A tearful South Korean President Lee Myung-bak vowed toy to find out what caused last month's deadly navy ship sinking, but avoided direct references to neighboring North Korea, which many believe was the culprit.

The reclusive North at the weekend denied it had anything to do with the sinking of the Cheonan navy corvette, near a disputed sea border on the long-divided peninsula. It accused Lee of using the incident to try to drum up support for his ruling party in local elections in June.

"This I promise to you. As your president, I will go to the very end to uncover every detail of the cause of the sinking of the Cheonan," Lee said in a nationally-televised speech.

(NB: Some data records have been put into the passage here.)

Relaxed structures: Fm-3m TiN(100) on F-43m SiC(110)

3 cells of TiN(100) on 2 of SiC(110), with [011] along [1-10]; the film is strained by +2.8% and −3.1% in the plane and +0.2% along its normal. The learned potential PET-MAD placed the film on the substrate, for up to three pairs of terminations. DFT then relaxed up to 6 Å on each side of the interface, with the rest of the substrate held and the rest of the film rigid, and the same atoms of each slab alone.

The interface (24 C, 18 N, 24 Si and 18 Ti atoms), relaxed in r2SCAN+rVV10:
84
Lattice="3.0762 0 0 0 8.7007 0 0 0 43.2" pbc="T T F"
C 3.074 1.129 6.839
C 3.074 5.479 6.839
Si 1.534 1.952 7.077
Si 1.534 6.303 7.077
Si 3.075 0.003 8.308
C 1.536 3.291 8.346
Si 3.075 4.353 8.308
C 1.536 7.641 8.346
C 3.075 1.085 9.89
Si 1.537 2.173 9.917
C 3.075 5.435 9.89
Si 1.537 6.523 9.917
Si 3.075 0.003 11.431
C 1.536 3.267 11.435
Si 3.075 4.353 11.431
C 1.536 7.617 11.435
C 0 1.088 12.97
Si 1.538 2.175 12.97
C 0 5.438 12.97
Si 1.538 6.526 12.97
Si 0 0 14.508
C 1.538 3.263 14.508
Si 0 4.35 14.508
C 1.538 7.613 14.508
C 0 1.088 16.046
Si 1.538 2.175 16.046
C 0 5.438 16.046
Si 1.538 6.526 16.046
Si 0 0 17.584
C 1.538 3.263 17.584
Si 0 4.35 17.584
C 1.538 7.613 17.584
C 0.001 1.082 19.123
Si 1.539 2.181 19.113
C 0 5.444 19.135
Si 1.538 6.523 19.131
C 1.538 3.299 20.627
Si 0 8.659 20.645
Si 3.076 4.381 20.693
C 1.538 7.572 20.686
C 0 1.116 22.109
Si 1.538 2.153 22.091
Si 1.536 6.551 22.32
C 3.074 5.445 22.35
C 1.538 3.14 23.603
Si 0 0.106 23.651
Si 0 4.079 23.714
C 1.538 7.799 23.703
N 0 0.994 25.336
N 0 4.059 25.615
Ti 1.538 2.469 25.65
Ti 1.538 8.183 25.825
N 0 6.826 25.93
Ti 1.538 5.5 25.975
N 1.538 2.486 27.791
Ti 0 1.065 27.888
Ti 0 3.889 27.868
N 1.538 5.389 27.907
N 1.538 8.309 27.901
Ti 0 6.892 27.977
Ti 1.538 2.504 29.931
N 0 1.051 29.981
N 0 3.936 29.98
Ti 1.538 5.391 29.98
N 0 6.843 30.048
Ti 1.538 8.287 29.98
Ti 3.075 1.042 32.107
N 1.54 2.491 32.08
Ti 3.075 3.942 32.107
N 1.54 5.391 32.08
Ti 3.075 6.842 32.107
N 1.54 8.291 32.08
N 0.002 1.04 34.209
Ti 1.538 2.49 34.189
N 0.002 3.94 34.209
Ti 1.538 5.39 34.189
N 0.002 6.841 34.209
Ti 1.538 8.291 34.189
Ti 0.002 1.04 36.19
Ti 0.002 3.94 36.19
Ti 0.002 6.84 36.19
N 1.542 2.491 36.371
N 1.542 5.392 36.371
N 1.542 8.292 36.371

The strained slab of Fm-3m TiN(100) alone (18 N and 18 Ti atoms), relaxed in r2SCAN+rVV10:
36
Lattice="3.0762 0 0 0 8.7007 0 0 0 24" pbc="T T F"
N 0 1.044 6.685
N 0 3.944 6.685
N 0 6.845 6.685
Ti 1.538 2.494 6.857
Ti 1.538 5.395 6.857
Ti 1.538 8.295 6.857
N 1.538 2.494 8.824
N 1.538 5.395 8.824
N 1.538 8.295 8.824
Ti 0 1.044 8.885
Ti 0 3.944 8.885
Ti 0 6.845 8.885
Ti 1.539 2.494 10.929
Ti 1.539 5.395 10.929
Ti 1.539 8.295 10.929
N 0.001 1.044 10.979
N 0.001 3.945 10.979
N 0.001 6.845 10.979
N 1.54 2.494 13.044
N 1.54 5.394 13.044
N 1.54 8.294 13.044
Ti 3.076 1.045 13.072
Ti 3.076 3.945 13.072
Ti 3.076 6.845 13.072
N 0.002 1.044 15.174
Ti 1.538 2.494 15.154
N 0.002 3.944 15.174
Ti 1.538 5.394 15.154
N 0.002 6.844 15.174
Ti 1.538 8.294 15.154
Ti 0.002 1.043 17.155
Ti 0.002 3.943 17.155
Ti 0.002 6.844 17.155
N 1.542 2.495 17.336
N 1.542 5.395 17.336
N 1.542 8.295 17.336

The conservative president, who has seen relations with the impoverished North turn increasingly chilly after he ended years of aid from Seoul, wiped away tears as he read with a shaking voice the names of the 46 sailors who died in the explosion.

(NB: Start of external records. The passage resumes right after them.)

Relaxed structures: ZrNCl

Sheets with different numbers of (001) layers were taken from layered ZrNCl, stacked as in the bulk. Each sheet stands free in vacuum, and its atoms and in-plane lattice relaxed.

ZrNCl (Pmmn), relaxed in r2SCAN+D3(BJ):
{"group": "Pmmn", "origin": 2, "cell": {"a": 3.536, "b": 4.117, "c": 8.1}, "sites": [["Cl", "2b", 0.25, 0.75, 0.3479], ["N", "2b", 0.25, 0.75, 0.9615], ["Zr", "2a", 0.25, 0.25, 0.8893]]}

ZrNCl (Pmmn), relaxed in rVV10:
{"group": "Pmmn", "origin": 2, "cell": {"a": 3.571, "b": 4.165, "c": 8.022}, "sites": [["Cl", "2b", 0.25, 0.75, 0.3541], ["N", "2b", 0.25, 0.75, 0.9596], ["Zr", "2a", 0.25, 0.25, 0.8874]]}

A sheet of ZrNCl (Pmmn), 1 layer, relaxed in r2SCAN+D3(BJ):
6
Lattice="4.1146 0 0 0 3.5329 0 0 0 18.6814" pbc="T T F"
Cl 0 1.766 6.513
Zr 0 0 8.441
N 2.057 0 9.03
N 0 1.766 9.651
Zr 2.057 1.766 10.241
Cl 2.057 0 12.168

A sheet of ZrNCl (Pmmn), 1 layer, relaxed in rVV10:
6
Lattice="4.1594 0 0 0 3.5649 0 0 0 18.6814" pbc="T T F"
Cl 0 1.782 6.49
Zr 0 0 8.433
N 2.08 0 9.019
N 0 1.782 9.663
Zr 2.08 1.782 10.248
Cl 2.08 0 12.192

A sheet of ZrNCl (Pmmn), 1 layer, relaxed in r2SCAN+rVV10:
6
Lattice="4.1162 0 0 0 3.532 0 0 0 18.6814" pbc="T T F"
Cl 0 1.766 6.515
Zr 0 0 8.442
N 2.058 0 9.028
N 0 1.766 9.654
Zr 2.058 1.766 10.24
Cl 2.058 0 12.166

A sheet of ZrNCl (Pmmn), 2 layers, relaxed in r2SCAN+D3(BJ):
12
Lattice="4.1161 0 0 0 3.5345 0 0 0 26.7022" pbc="T T F"
Cl 0 1.767 6.484
Zr 0 0 8.411
N 2.058 0 8.998
N 0 1.767 9.621
Zr 2.058 1.767 10.207
Cl 2.058 0 12.128
Cl 0 1.767 14.574
Zr 0 0 16.495
N 2.058 0 17.081
N 0 1.767 17.704
Zr 2.058 1.767 18.291
Cl 2.058 0 20.218

A sheet of ZrNCl (Pmmn), 2 layers, relaxed in rVV10:
12
Lattice="4.1617 0 0 0 3.5676 0 0 0 26.7022" pbc="T T F"
Cl 0 1.784 6.478
Zr 0 0 8.421
N 2.081 0 9.004
N 0 1.784 9.649
Zr 2.081 1.784 10.232
Cl 2.081 0 12.171
Cl 0 1.784 14.531
Zr 0 0 16.47
N 2.081 0 17.053
N 0 1.784 17.698
Zr 2.081 1.784 18.281
Cl 2.081 0 20.225

A sheet of ZrNCl (Pmmn), 2 layers, relaxed in r2SCAN+rVV10:
12
Lattice="4.1172 0 0 0 3.5343 0 0 0 26.7022" pbc="T T F"
Cl 0 1.767 6.477
Zr 0 0 8.403
N 2.059 0 8.988
N 0 1.767 9.614
Zr 2.059 1.767 10.199
Cl 2.059 0 12.121
Cl 0 1.767 14.581
Zr 0 0 16.504
N 2.059 0 17.088
N 0 1.767 17.715
Zr 2.059 1.767 18.3
Cl 2.059 0 20.225

A sheet of ZrNCl (Pmmn), 3 layers, relaxed in r2SCAN+D3(BJ):
18
Lattice="4.1171 0 0 0 3.5355 0 0 0 34.7229" pbc="T T F"
Cl 0 1.768 6.463
Zr 0 0 8.39
N 2.059 0 8.976
N 0 1.768 9.6
Zr 2.059 1.768 10.185
Cl 2.059 0 12.105
Cl 0 1.768 14.545
Zr 0 0 16.465
N 2.059 0 17.049
N 0 1.768 17.674
Zr 2.059 1.768 18.258
Cl 2.059 0 20.178
Cl 0 1.768 22.618
Zr 0 0 24.538
N 2.059 0 25.123
N 0 1.768 25.747
Zr 2.059 1.768 26.333
Cl 2.059 0 28.26

A sheet of ZrNCl (Pmmn), 3 layers, relaxed in rVV10:
18
Lattice="4.1628 0 0 0 3.5688 0 0 0 34.7229" pbc="T T F"
Cl 0 1.784 6.479
Zr 0 0 8.422
N 2.081 0 9.004
N 0 1.784 9.65
Zr 2.081 1.784 10.232
Cl 2.081 0 12.17
Cl 0 1.784 14.519
Zr 0 0 16.457
N 2.081 0 17.038
N 0 1.784 17.685
Zr 2.081 1.784 18.266
Cl 2.081 0 20.204
Cl 0 1.784 22.553
Zr 0 0 24.491
N 2.081 0 25.073
N 0 1.784 25.719
Zr 2.081 1.784 26.301
Cl 2.081 0 28.244

A sheet of ZrNCl (Pmmn), 3 layers, relaxed in r2SCAN+rVV10:
18
Lattice="4.118 0 0 0 3.5353 0 0 0 34.7229" pbc="T T F"
Cl 0 1.768 6.448
Zr 0 0 8.373
N 2.059 0 8.958
N 0 1.768 9.584
Zr 2.059 1.768 10.169
Cl 2.059 0 12.091
Cl 0 1.768 14.542
Zr 0 0 16.464
N 2.059 0 17.048
N 0 1.768 17.675
Zr 2.059 1.768 18.259
Cl 2.059 0 20.181
Cl 0 1.768 22.632
Zr 0 0 24.554
N 2.059 0 25.139
N 0 1.768 25.765
Zr 2.059 1.768 26.35
Cl 2.059 0 28.275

Analysts say if Pyongyang is shown to have torpedoed the ship, a version already raised as a possibility by the defence minister, there is little South Korea itself can do, aware that a military response is more likely to hurt its own economy and bolster the North's iron ruler Kim Jong-il at home.

South Korean Foreign Minister Yu Myung-hwan all but admitted the government's options were limited when he said yesterday that if investigations proved the North sank the ship, the government would raise the issue with the UN Security Council.

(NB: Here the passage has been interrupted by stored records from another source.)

Relaxed crystal structures

Pr2Ti2O5S2 (I4/mmm), relaxed in r2SCANh:
{"group": "I4/mmm", "cell": {"a": 3.856, "c": 23.387}, "sites": [["Pr", "4e", 0, 0, 0.3353], ["Ti", "4e", 0, 0, 0.0763], ["O", "2a", 0, 0, 0], ["O", "8g", 0, 0.5, 0.0947], ["S", "4e", 0, 0, 0.2028]]}

Pb2Ti3O8 (P21/m), relaxed in r2SCANh:
{"group": "P2_1/m", "cell": {"a": 11.032, "b": 3.797, "c": 8.787, "beta": 93.35}, "sites": [["Pb", "2e", 0.273, 0.25, 0.7105], ["Pb", "2e", 0.435, 0.25, 0.1515], ["Ti", "2e", 0.794, 0.25, 0.6084], ["Ti", "2e", 0.8851, 0.25, 0.9498], ["Ti", "2e", 0.9939, 0.25, 0.2856], ["O", "2e", 0.6669, 0.25, 0.4849], ["O", "2e", 0.9781, 0.25, 0.7486], ["O", "2e", 0.7469, 0.25, 0.8285], ["O", "2e", 0.0686, 0.25, 0.0605], ["O", "2e", 0.839, 0.25, 0.1469], ["O", "2e", 0.1641, 0.25, 0.3696], ["O", "2e", 0.9041, 0.25, 0.4404], ["O", "2e", 0.4326, 0.25, 0.8943]]}

Pb2Ti3O8 (P21/m), no spin, relaxed in r2SCANh:
{"group": "P2_1/m", "cell": {"a": 8.787, "b": 3.797, "c": 11.03, "beta": 93.35}, "sites": [["Pb", "2e", 0.1516, 0.25, 0.435], ["Pb", "2e", 0.7105, 0.25, 0.2729], ["Ti", "2e", 0.2856, 0.25, 0.994], ["Ti", "2e", 0.6084, 0.25, 0.7939], ["Ti", "2e", 0.9498, 0.25, 0.8851], ["O", "2e", 0.0605, 0.25, 0.0685], ["O", "2e", 0.1469, 0.25, 0.839], ["O", "2e", 0.3696, 0.25, 0.1641], ["O", "2e", 0.4404, 0.25, 0.9041], ["O", "2e", 0.485, 0.25, 0.6668], ["O", "2e", 0.7486, 0.25, 0.978], ["O", "2e", 0.8285, 0.25, 0.7469], ["O", "2e", 0.8944, 0.25, 0.4325]]}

The issue comes at a sensitive time for Lee who will want, ahead of the June elections, to head off suggestions by his political opponents that the military under his watch was ill-prepared for such an event.

A weak showing at those elections could hamstring Lee's attempts to push more reforms through parliament in the final three years of his term, a period which in recent history has seen the incumbent president become a lame duck.

"When we have unification (with the North) and there is true peace and prosperity on this land, we will once again remember your sacrifice," he said.

The reference to unification, the nearest Lee came to mentioning his prickly neighbour, may have been be an indication he had not ruled out the North's involvement in the sinking.

The South has said the blast that sank the vessel near the tense border that separates the two Koreas was caused by an external explosion, thrusting suspicion on the North.

Lee called a rare meeting with leaders of the opposition for Tuesday to try to put aside politics at a time of mourning and during the investigation, involving experts from several countries, including the United States.

The sinking could also complicate the resumption of stalled international talks on ending North Korea's atomic arms programme in return for aid to prop up its broken economy, experts said.